The following table summarizes the results:

mean birth | standard | 90% CI | |

weight (lbs) | error | ||

Unweighted | 7.27 | 0.014 | (7.24, 7.29) |

Weighted | 7.35 | 0.014 | (7.32, 7.37) |

In this example, the effect of weighting is small but non-negligible. The difference in estimated means, with and without weighting, is about 0.08 pounds, or 1.3 ounces. This difference is substantially larger than the standard error of the estimate, 0.014 pounds, which implies that the difference is not due to chance.

## 10.8 Exercises

A solution to this exercise is in `chap10soln.ipynb`

*Using the data from the BRFSS, compute the linear least squares
fit for log(weight) versus height.
How would you best present the estimated parameters for a model
like this where one of the variables is log-transformed?
If you were trying to guess
someone’s weight, how much would it help to know their height?
*

*Like the NSFG, the BRFSS oversamples some groups and provides
a sampling weight for each respondent. In the BRFSS data, the variable
name for these weights is finalwt.
Use resampling, with and without weights, to estimate the mean height
of respondents in the BRFSS, the standard error of the mean, and a
90% confidence interval.
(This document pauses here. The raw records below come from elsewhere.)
Simulation summary

AgAt2Li [P3m1]
functional: r2SCAN with spin–orbit coupling
hole-band spin splitting: 1 meV
conduction-band spin splitting: 13 meV
conduction-band spin-splitting coefficient α: 0.63 eV Å

Cs2Se5 [C2/m]
functional: r2SCAN with spin–orbit coupling
hole-band spin splitting: 0.00 meV
spin-splitting coefficient αVB: 0.00 eV Å
conduction-band spin splitting: 0.00 meV
conduction-band spin-splitting coefficient α: 0.00 eV Å

Ba2BiO6V [Cmc2_1]
functional: r2SCAN with spin–orbit coupling
hole-band spin splitting: 1 meV
conduction-band spin splitting: 9 meV

AgBiGe2Se6 [C2/c]
functional: r2SCAN with spin–orbit coupling
hole-band spin splitting: 0.00 meV
spin-splitting coefficient αVB: 0.00 eV Å
conduction-band spin splitting: 0.00 meV
conduction-band spin-splitting coefficient α: 0.00 eV Å

sodium aluminum molybdate [P-3m1]
functional: r2SCAN with spin–orbit coupling
hole-band spin splitting: 0.00 meV
spin-splitting coefficient αVB: 0.00 eV Å
conduction-band spin splitting: 0.00 meV
conduction-band spin-splitting coefficient α: 0.00 eV Å

La3YN4 [P2/c]
functional: r2SCAN with spin–orbit coupling
hole-band spin splitting: 0.00 meV
spin-splitting coefficient αVB: 0.00 eV Å
conduction-band spin splitting: 0.00 meV
conduction-band spin-splitting coefficient α: 0.00 eV Å

CdGa2Br2Cl6 [P-3]
functional: r2SCAN with spin–orbit coupling
hole-band spin splitting: 0.00 meV
spin-splitting coefficient αVB: 0.00 eV Å
conduction-band spin splitting: 0.00 meV
conduction-band spin-splitting coefficient α: 0.00 eV Å

C4H8ClF2NO2 [P2_1/c]
functional: r2SCAN with spin–orbit coupling
hole-band spin splitting: 0.00 meV
spin-splitting coefficient αVB: 0.00 eV Å
conduction-band spin splitting: 0.00 meV
conduction-band spin-splitting coefficient α: 0.00 eV Å

N2SnSr [I-42d]
functional: r2SCAN with spin–orbit coupling
hole-band spin splitting: 0.00 meV
conduction-band spin splitting: 0.00 meV

B2Cl8Sr [C2/c]
functional: r2SCAN with spin–orbit coupling
hole-band spin splitting: 0.00 meV
spin-splitting coefficient αVB: 0.00 eV Å
conduction-band spin splitting: 0.00 meV
conduction-band spin-splitting coefficient α: 0.00 eV Å

Ba2CuZn2P3 [P63/mmc]
functional: r2SCAN with spin–orbit coupling
hole-band spin splitting: 0.00 meV
spin-splitting coefficient αVB: 0.00 eV Å
conduction-band spin splitting: 0.00 meV
conduction-band spin-splitting coefficient α: 0.00 eV Å

BaSrIn2Cl6 [R3]
functional: r2SCAN with spin–orbit coupling
hole-band spin splitting: 6 meV
conduction-band spin splitting: 36 meV
conduction-band spin-splitting coefficient α: 0.27 eV Å

Cl6CsRb2Sb [R3]
functional: r2SCAN with spin–orbit coupling
hole-band spin splitting: 0.00 meV
spin-orbit split-off energy of the conduction band: 0.55 eV
conduction-band spin splitting: 23 meV
conduction-band spin-splitting coefficient α: 0.17 eV Å

C22H24O6S2 [P-1]
functional: r2SCAN with spin–orbit coupling
hole-band spin splitting: 0.00 meV
spin-splitting coefficient αVB: 0.00 eV Å
conduction-band spin splitting: 0.00 meV
conduction-band spin-splitting coefficient α: 0.00 eV Å

CdCsH5Rb2 [I4/mcm]
functional: r2SCAN with spin–orbit coupling
hole-band spin splitting: 0.00 meV
spin-splitting coefficient αVB: 0.00 eV Å
conduction-band spin splitting: 0.00 meV
conduction-band spin-splitting coefficient α: 0.00 eV Å

K2WSe4 [Pnma]
functional: r2SCAN with spin–orbit coupling
hole-band spin splitting: 0.00 meV
spin-splitting coefficient αVB: 0.00 eV Å
conduction-band spin splitting: 0.00 meV
conduction-band spin-splitting coefficient α: 0.00 eV Å

C8H30N4O12P4 [P-1]
functional: r2SCAN with spin–orbit coupling
hole-band spin splitting: 0.00 meV
spin-splitting coefficient αVB: 0.00 eV Å
conduction-band spin splitting: 0.00 meV
conduction-band spin-splitting coefficient α: 0.00 eV Å

C7H17NaO10 [P21]
functional: r2SCAN with spin–orbit coupling
hole-band spin splitting: 0.00 meV
conduction-band spin splitting: 0.00 meV

Br6InKPb2 [R3]
functional: r2SCAN with spin–orbit coupling
hole-band spin splitting: 0.00 meV
spin-splitting coefficient αVB: 0.06 eV Å
conduction-band spin splitting: 250 meV
conduction-band spin-splitting coefficient α: 1.6 eV Å

Cl6InKMg [P-31c]
functional: r2SCAN with spin–orbit coupling
hole-band spin splitting: 0.00 meV
spin-splitting coefficient αVB: 0.00 eV Å
conduction-band spin splitting: 0.00 meV
conduction-band spin-splitting coefficient α: 0.00 eV Å

C20H39N5O7 [P1]
functional: r2SCAN with spin–orbit coupling
hole-band spin splitting: 0.00 meV
conduction-band spin splitting: 0.00 meV

F6In3Li [Fm-3m]
functional: r2SCAN with spin–orbit coupling
hole-band spin splitting: 0.00 meV
spin-splitting coefficient αVB: 0.00 eV Å
conduction-band spin splitting: 0.00 meV
conduction-band spin-splitting coefficient α: 0.00 eV Å

AcFO4S [C2/m]
functional: r2SCAN with spin–orbit coupling
hole-band spin splitting: 0.00 meV
spin-splitting coefficient αVB: 0.00 eV Å
conduction-band spin splitting: 0.00 meV
conduction-band spin-splitting coefficient α: 0.00 eV Å

Br2H2Si [Fdd2]
functional: r2SCAN with spin–orbit coupling
hole-band spin splitting: 0.00 meV
spin-splitting coefficient αVB: 0.08 eV Å
conduction-band spin splitting: 16 meV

Crystal & Space group & System & Method & Remark & Result \\
\hline
phosphorus tetroxide (P4O8) & C2/c, No. 15 & (001) slab & r²SCAN+rVV10 & - & surface energy 0.17 J/m^2 \\
Be2GeSiP4 & I-4 & (123) surface & r2SCAN & may be polar & surface energy 1.34 J/m^2 \\
MgGa2SnAs4 & I-42m, No. 121 & - & r²SCAN+rVV10 & - & magnetic moment 0.00 Bohr magnetons per atom \\
Sc4Hf3O12 & P-1, No. 2 & Pd at the Sc position (Pd_{Sc}) & r²SCAN, against HSE06's band edges & - & donor energy level below the bottom of the conduction band 4.24 eV; acceptor level above the VBM 2.61 eV \\
Bi24CuSb7Te48 & Cm, No. 8 & - & r²SCAN+rVV10 & - & volumetric mass density 7.04 g/cc; formation energy with respect to competing phases 57 meV atom⁻¹; cohesive energy Ec 2.74 eV/atom; DOS at the Fermi level 0.17 per eV per atom \\
Ag2GaAlTe4 & I-4 & (110) surface & RPBE & relaxed again to a volume 9% larger than its try's & RPBE-calculated hydrogen adsorption energy ΔE_H* 0.30 eV \\
LiLa3MnO7 (112) surface & P21/m, No. 11 & - & r²SCAN+U & - & surface energy 1.20 J/m^2 \\
W5N6 & P63/mcm, No. 193 & - & r²SCAN+rVV10 & - & volumetric mass density 14.50 g/cc; formation energy with respect to competing phases -3 meV atom⁻¹; cohesive energy Ec 7.01 eV/atom; DOS at the Fermi level 0.07 per eV per atom \\
Cd4ZnTe5 (132) surface & I-4, No. 82 & against: Si & r²SCAN+rVV10 & - & semilocal ionization energy 5.50 eV; electron affinity χ from a semilocal functional 4.22 eV \\
Ba2Fe2Ge2N & C2/m & neutral N vacancy & r2SCAN & - & vacancy-induced change in total magnetic moment 0.00 μ_B \\
Ni6SnSi (112) surface & P4/mmm, No. 123 & - & RPBE & - & ΔE_ads(CO) at the RPBE level -1.74 eV \\
Bi3InS6 & R3m, No. 160 & - & HSE06 with spin-orbit coupling & - & calculated electronic band gap 0.81 eV \\
In2Ta2NbS6 & P-62m, No. 189 & - & r²SCAN+rVV10 & - & volumetric mass density 6.33 g/cc; formation energy with respect to competing phases 18 meV atom⁻¹; cohesive energy Ec 5.38 eV/atom; DOS at the Fermi level 0.25 per eV per atom \\
BeIn2Se4 & I-4 & (100) surface & r²SCAN+rVV10 & - & surface energy 0.62 J/m^2 \\
CaSnSe2 & R-3m, No. 166 & - & r2SCAN & - & formation energy from the elements -1.32 eV/atom \\
perovskite yttrium manganite & - & - & r2SCAN & - & formation energy of a surface O vacancy 4.49 eV \\
Ca5Ir19P12 & P-62m & - & r2SCAN & - & magnetic moment 0.00 Bohr magnetons per atom \\
ZrTaC2 & I41/amd, No. 141 & - & r²SCAN+rVV10 & - & volumetric mass density 10.32 g/cc; formation energy with respect to competing phases 31 meV atom⁻¹; cohesive energy Ec 8.33 eV/atom; DOS at the Fermi level 0.28 per eV per atom \\
KBa & R-3m & - & r2SCAN & - & volumetric mass density 2.01 g/cc; cohesive energy Ec 1.42 eV/atom; DOS at the Fermi level 0.90 per eV per atom \\
Li8CrO6 & P63cm, No. 185 & - & r²SCANh & - & formation energy from the elements -2.10 eV/atom \\
C40 niobium disilicide & - & He interstitial (He_{i}) & r2SCAN & - & He–host binding energy for a single guest atom -4.72 eV; relaxation volume of one He interstitial 8.2 Å^3; change in total magnetic moment of the cell on adding one He atom 0.00 μ_B \\
Rb2Hg3Te4 & Pbcn, No. 60 & - & r²SCAN+rVV10 & - & atomic volume 35.6 Å^3/atom \\
Ta2Cr2C3 & C2/m, No. 12 & - & PBEsol & - & elastic shear modulus 172 GPa; Young's modulus E 426 GPa \\
Mn4Co8Ga3Ge & R-3m, No. 166 & - & r2SCAN & - & volumetric mass density 8.83 g/cc; formation energy with respect to competing phases 1 meV atom⁻¹; cohesive energy Ec 4.18 eV/atom; DOS at the Fermi level 0.53 per eV per atom \\
clinopyroxene LiGe2VO6 & - & - & r²SCAN+U & - & formation energy from the elements -2.16 eV/atom \\
ZnIn2SnO6 & R3, No. 146 & - & r²SCAN+rVV10 & - & energy change ΔE on sulphurisation with H2S -0.94 eV per H₂S \\
Ba2Ni2Si (0001) surface & R-3m, No. 166 & - & RPBE & - & RPBE-calculated hydrogen adsorption energy ΔE_H* -0.55 eV \\
kesterite-type CZTSe & - & - & the study of doping limits (r²SCAN, against HSE06's band edges) & - & n-type doping limit below the conduction band minimum 0.17 eV; p-type pinning energy relative to the VBM 0.12 eV; doping limit (lesser of n-type and p-type) 0.12 eV \\
Zr3Al2 & P42/mnm & - & r2SCAN & - & atomic volume 20.5 Å^3/atom \\
4H-SiC & P63mc & Pt on Si's site & r²SCAN, against HSE06's band edges & - & donor energy level below the bottom of the conduction band 1.80 eV; acceptor level above the VBM 1.86 eV; deepest defect energy level (above the VBM or below the CBM, whichever is closer) 1.34 eV \\
Ga2TeS2 & I41md, No. 109 & - & DD-r²SCANH with spin-orbit coupling & - & calculated electronic band gap 3.29 eV \\
Y2Ni21B6 & Fm-3m, No. 225 & without spin polarization & r2SCAN & - & atomic volume 10.2 Å^3/atom \\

| Crystal | Space group | Case | Method | Remark | Result | lab value |
|---|---|---|---|---|---|---|
| C₁₆H₁₂N₆S₄Zn | P1̄, no. 2 | - | r2SCAN+rVV10 | - | occupation n_3d per Zn atom 9.9; VBM-referenced center of mass of the occupied Zn 3d partial DOS -5.83 eV; occupation n_2p per C atom 2.6; VBM-referenced center of mass of the occupied C 2p partial DOS -5.16 eV; occupation n_2p per N atom 3.9; VBM-referenced center of mass of the occupied N 2p partial DOS -5.26 eV | - |
| RbCuHfSe₃ | P2₁/m, no. 11 | - | r2SCAN+rVV10 | - | first-neighbor distance r(Cu–Se) 2.43 Å; first-neighbor distance r(Hf–Se) 2.59 Å; first-neighbor distance r(Rb–Se) 3.38 Å | - |
| Na₃Bi₂Cl₉ | P321, no. 150 | - | r2SCAN+rVV10 | - | average Na Bader charge 0.90 e; average Bi Bader charge 1.75 e; average Cl Bader charge -0.69 e | - |
| Y4RuIr | P21/c | 99Ru Mössbauer spectrum | DFT (r2SCAN) | - | Ru IS vs. Ru metal 0.31 mm/s; signed quadrupole coupling constant (QCC) of Ru -0.59 mm/s; zz component of the Ru electric-field-gradient tensor in its principal axis system -7.55 ×10²¹ V/m²; η of the EFG at Ru 0.10 | - |
| NdPt₂Si₂ | P4/nmm, no. 129 | - | DFT (r2SCAN) | - | DOS at EF with SOC 0.46 per eV per atom | - |
| Sc3PdO | Cmcm | - | DFT (r2SCAN) | - | average Sc Bader charge 1.40 e; average Pd Bader charge -2.44 e; average O Bader charge -1.56 e | - |
| La2Ir2Au | Immm | - | DFT (r2SCAN) | - | average interband contribution to Im(ε) in the 800–2500 nm range 30 | - |
| BaSrMgTaO₆ | F4̄3m, no. 216 | - | DFT (r2SCAN) | - | N_5d(EF) of Ba in states/(eV·Ba atom) 0.028; N_4d(EF) of Sr in states/(eV·Sr atom) 0.044; N_5d(EF) of Ta in states/(eV·Ta atom) 0.013; N_2p(EF) of O in states/(eV·O atom) 0.65 | - |
| Ag2MgAlSe4 | I-4 | - | r2SCAN+rVV10 | - | volume-normalized absorption cross section of a small nanosphere in water (400–700 nm) 3.3 μm²/μm³; volume-normalized absorption cross section of a small nanosphere in water (700–1350 nm) 12 μm²/μm³ | - |
| CaLaCuTeS2 | Cmcm | - | r2SCAN+rVV10 | - | average Ca Bader charge 1.53 e; average La Bader charge 1.83 e; average Cu Bader charge 0.24 e; average Te Bader charge -1.06 e; average S Bader charge -1.27 e | - |
| C₁₀H₁₀Br₂Cl₄N₂O₂U | C2/m, no. 12 | - | r2SCAN+rVV10 | - | first-neighbor distance r(N–H) 1.03 Å; first-neighbor distance r(H–C) 1.08 Å; nearest-neighbour C–C distance 1.38 Å; first-neighbor distance r(U–O) 1.78 Å; first-neighbor distance r(C–Br) 1.87 Å; first-neighbor distance r(H–Cl) 2.39 Å | - |
| HfCu7Al5 | Imm2 | - | DFT (r2SCAN) | - | volume-normalized absorption cross section of a small nanosphere in water (400–700 nm) 15 μm²/μm³; volume-normalized absorption cross section of a small nanosphere in water (700–1350 nm) 4.5 μm²/μm³ | - |
| Pr₃Sb₅O₁₂ | I4̄3m, no. 217 | - | DFT (r2SCAN) | - | atomic volume 17 A^3/atom | volume 16.80 Å³/atom (diffraction) |
| ZrFe₄Ga₈ | I4/mmm, no. 139 | - | DFT (r2SCAN) | - | mean Zr Bader volume 15.4 Å³; mean Fe Bader volume 12.6 Å³; mean Ga Bader volume 15.0 Å³ | - |
| Mn5Cr3O16 | Cm | - | r2SCAN+U | - | modulus of elasticity in shear 86.7 GPa; Young's modulus E 217 GPa; Poisson's coefficient ν 0.25; mass per unit volume 4.65 g cm⁻³; bulk modulus B 144 GPa; universal anisotropy factor AU 0.17 | - |
| RbAg₂AuS₂ | C2/m, no. 12 | - | r2SCAN+rVV10 | - | modulus of elasticity in shear 9.9 GPa; Young's modulus E 25.2 GPa; Poisson's coefficient ν 0.28; mass per unit volume 5.88 g cm⁻³; bulk modulus B 15.5 GPa; universal anisotropy factor AU 2.6 | - |
| CsTlFe₂Br₈ | P1̄, no. 2 | - | r2SCAN+U+rVV10 | - | atomic volume 37 A^3/atom | - |
| LaScCu₂ | R3̄m, no. 166 | - | DFT (r2SCAN) | - | calculated bandgap energy 0.0 eV | - |
| SrHg2In2 | I4/mmm | - | DFT (r2SCAN) | - | single-crystal elastic constant C11 63.7 GPa; single-crystal elastic constant C12 24.2 GPa; single-crystal elastic constant C13 42.6 GPa; single-crystal elastic constant C33 74.3 GPa; single-crystal elastic constant C44 18.3 GPa; single-crystal elastic constant C66 18.9 GPa | - |
| Hf₂FeGe₂ | C2/m, no. 12 | - | DFT (r2SCAN) | - | mean Hf Bader volume 15.2 Å³; mean Fe Bader volume 13.5 Å³; mean Ge Bader volume 19.8 Å³ | - |
| HfCo₂Ir | P4/mmm, no. 123 | - | DFT (r2SCAN) | - | calculated band gap with SOC 0.00 eV | - |
| Ca₃EuBi₂O | I4mm, no. 107 | - | r2SCAN+rVV10 | - | atomic volume 27 A^3/atom | - |
| TlZnSbF6 | P3 | - | DFT (r2SCAN) | - | energy offset between the first and second valence bands 0.26 eV | - |
| V₆GaSi | Amm2, no. 38 | - | DFT (r2SCAN) | metallic, and in good metals electrons carry most of the heat | B/G ratio 1.88; longitudinal wave velocity 6.84 km/s; shear wave velocity 3.81 km/s; average sound velocity 4.25 km/s; Debye temperature θD 535 K; κph,min 1.4 W m⁻¹ K⁻¹ | - |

According to PBE, a (10-10)-oriented slab of iron monosilicide (FeSi) (about 7 Å thick, with Ge for the outermost Si) has an average nearest-neighbor distance of 2.362 angstrom, a vertical distance between the top and bottom atoms of 6.788 angstrom and a first-neighbor distance from a substitutional site to the film's host atoms of 2.453 angstrom. According to LDA, a neutral Ga vacancy in zinc-blende GaP [F-43m] (32-atom cell) (remark: doubtful: the moment doesn't fit the electron count, so bands are partly filled on this k-mesh) has a calculated largest gap near E_F of 1.257 eV and a calculated highest occupied to lowest unoccupied eigenvalue gap of 0.000 eV. Experimentally, undoped GaP (F-43m) has a band gap of 2.24 eV (300 K). According to PBE, a neutral Zr vacancy (site 1 of 2) in HfZr3O8 [Pmm2] (24-atom cell) has an average outward displacement of the defect's nearest neighbors of 0.128 angstrom and a max. displacement of host atoms of 0.184 angstrom. According to PBE, Ge3Sn (11-20) [#160] (6.4 Å film, hydrogen-capped) has a calculated E_gap of 0.9 eV. According to rVV10, the (110) surface of stishovite (SiO2) [P42/mnm] (8.9 Å film) has an electron affinity of 4.4 eV. In the lab, SiO2 (amorphous) shows an electron affinity of 0.9 eV (298 K). According to rSCAN, Sn substituting for Ga (site 2 of 5) in Ga5P4As [Cm] (1 in 15) (remark: doubtful: it includes the strain energy of another functional's geometry) has a substitution energy of 2.1 eV. According to PBE, NaKI2 (11-20) [#166] (9.4 Å film) (remark: doubtful: it includes the strain energy of another functional's geometry) has a surface energy per unit area of 0.2 J/m^2. According to LDA, a neutral vacancy on the O sublattice (VO) (site 4 of 8) in Ti2WNbO8 [#6] (24-atom cell, from the pure elements) has a formation energy E_f of 6.0 eV. At the r²SCAN+D3(BJ) level, zircon-type thorium germanate (110) (12.8 Å film) shows a surface energy per unit area of 1.3 J/m^2. According to PBE+D3(BJ), a 2D sheet of Bi4Sb2Se3Te6 [#8] (2 layers) (remark: doubtful) has an ionization potential (IP) of 4.9 eV. According to optB88-vdW, a 2D sheet of MoWSe4 [#51] (1 layer) (remark: doubtful) has an electron effective mass m* of 0.68 m_e. At the PBEsol level, FeRu (110) [#221] (10.5 Å film) shows a DOS within ~0.2 eV of E_F of 1.463 states/eV per atom, a spin polarization near the Fermi level of -1.80 % and a max. atomic spin moment m_s of 2.856 μB. According to r²SCAN+D3(BJ)-ATM, the (100) surface of TiVO4 [P-421m] (9.1 Å film) has a max. atomic spin moment m_s of 1.167 μB. According to PET-OMAD-S+D3(BJ) (machine-learned potential), a 2D sheet of beta-indium monoselenide [#194] (2 layers) has a cleavage energy E_cl of 0.5 J/m^2. At the r2SCAN level, a (010)-oriented slab of CoFe2 (about 8 Å thick ({110} on the underlying cubic axes), with Ru for the outermost Fe) shows a DOS within ~0.2 eV of E_F of 0.913 states/eV per atom, a spin polarization near the Fermi level of -17.69 % and a max. atomic spin moment m_s of 2.804 μB. According to PW91, the neutral F interstitial (F_i) in SnSi5 [#119] (30-atom cell, Si-rich) (remark: doubtful: it includes the strain energy of another functional's geometry) has a formation energy E_f of -1.8 eV. At the PW91 level, CsCl-type nickel monoaluminide (110) (8.1 Å film) (remark: doubtful: it includes the strain energy of another functional's geometry) shows a surface energy per unit area of 1.5 J/m^2. At the LDA level, MnNiS2 [R-3m] shows a mean carrier speed at the Fermi energy of 3.813 10⁵ m/s, a spin polarization near the Fermi level of 4.26 % and a max. atomic spin moment m_s of 3.127 μB. According to PBEsol, MoGe (001) [#198] (7.4 Å film) has a surface energy per unit area of 2.0 J/m^2. According to HSE06@PBE, a 2D sheet of indium(III) bromide (InBr3) [#12] (2 layers) has an electron affinity of 4.3 eV. At the MEAM (force field) level, Fe3Co2Ni [P4/mmm] (remark: without LO-TO splitting) shows a highest-frequency Γ mode without LO–TO splitting of 282 cm-1. According to PET-OMat-S (machine-learned potential), Ni3IrGe2Si2 [#6] has a θ_D from the mean sound velocity of 379.4 K. According to rVV10, GeAlAsSe (110) [#123] (5.5 Å film) has a DOS within ~0.2 eV of E_F of 0.229 states/eV per atom. At the r2SCAN level, zinc-blende GeC [F-43m] shows a compression modulus of 190 GPa.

How much does correct weighting affect the
estimates?
*

## 10.9 Glossary

- linear fit: a line intended to model the relationship between variables.
- least squares fit: A model of a dataset that minimizes the sum of squares of the residuals.
- residual: The deviation of an actual value from a model.
- goodness of fit: A measure of how well a model fits data.
- coefficient of determination: A statistic intended to quantify goodness of fit.
- sampling weight: A value associated with an observation in a sample that indicates what part of the population it represents.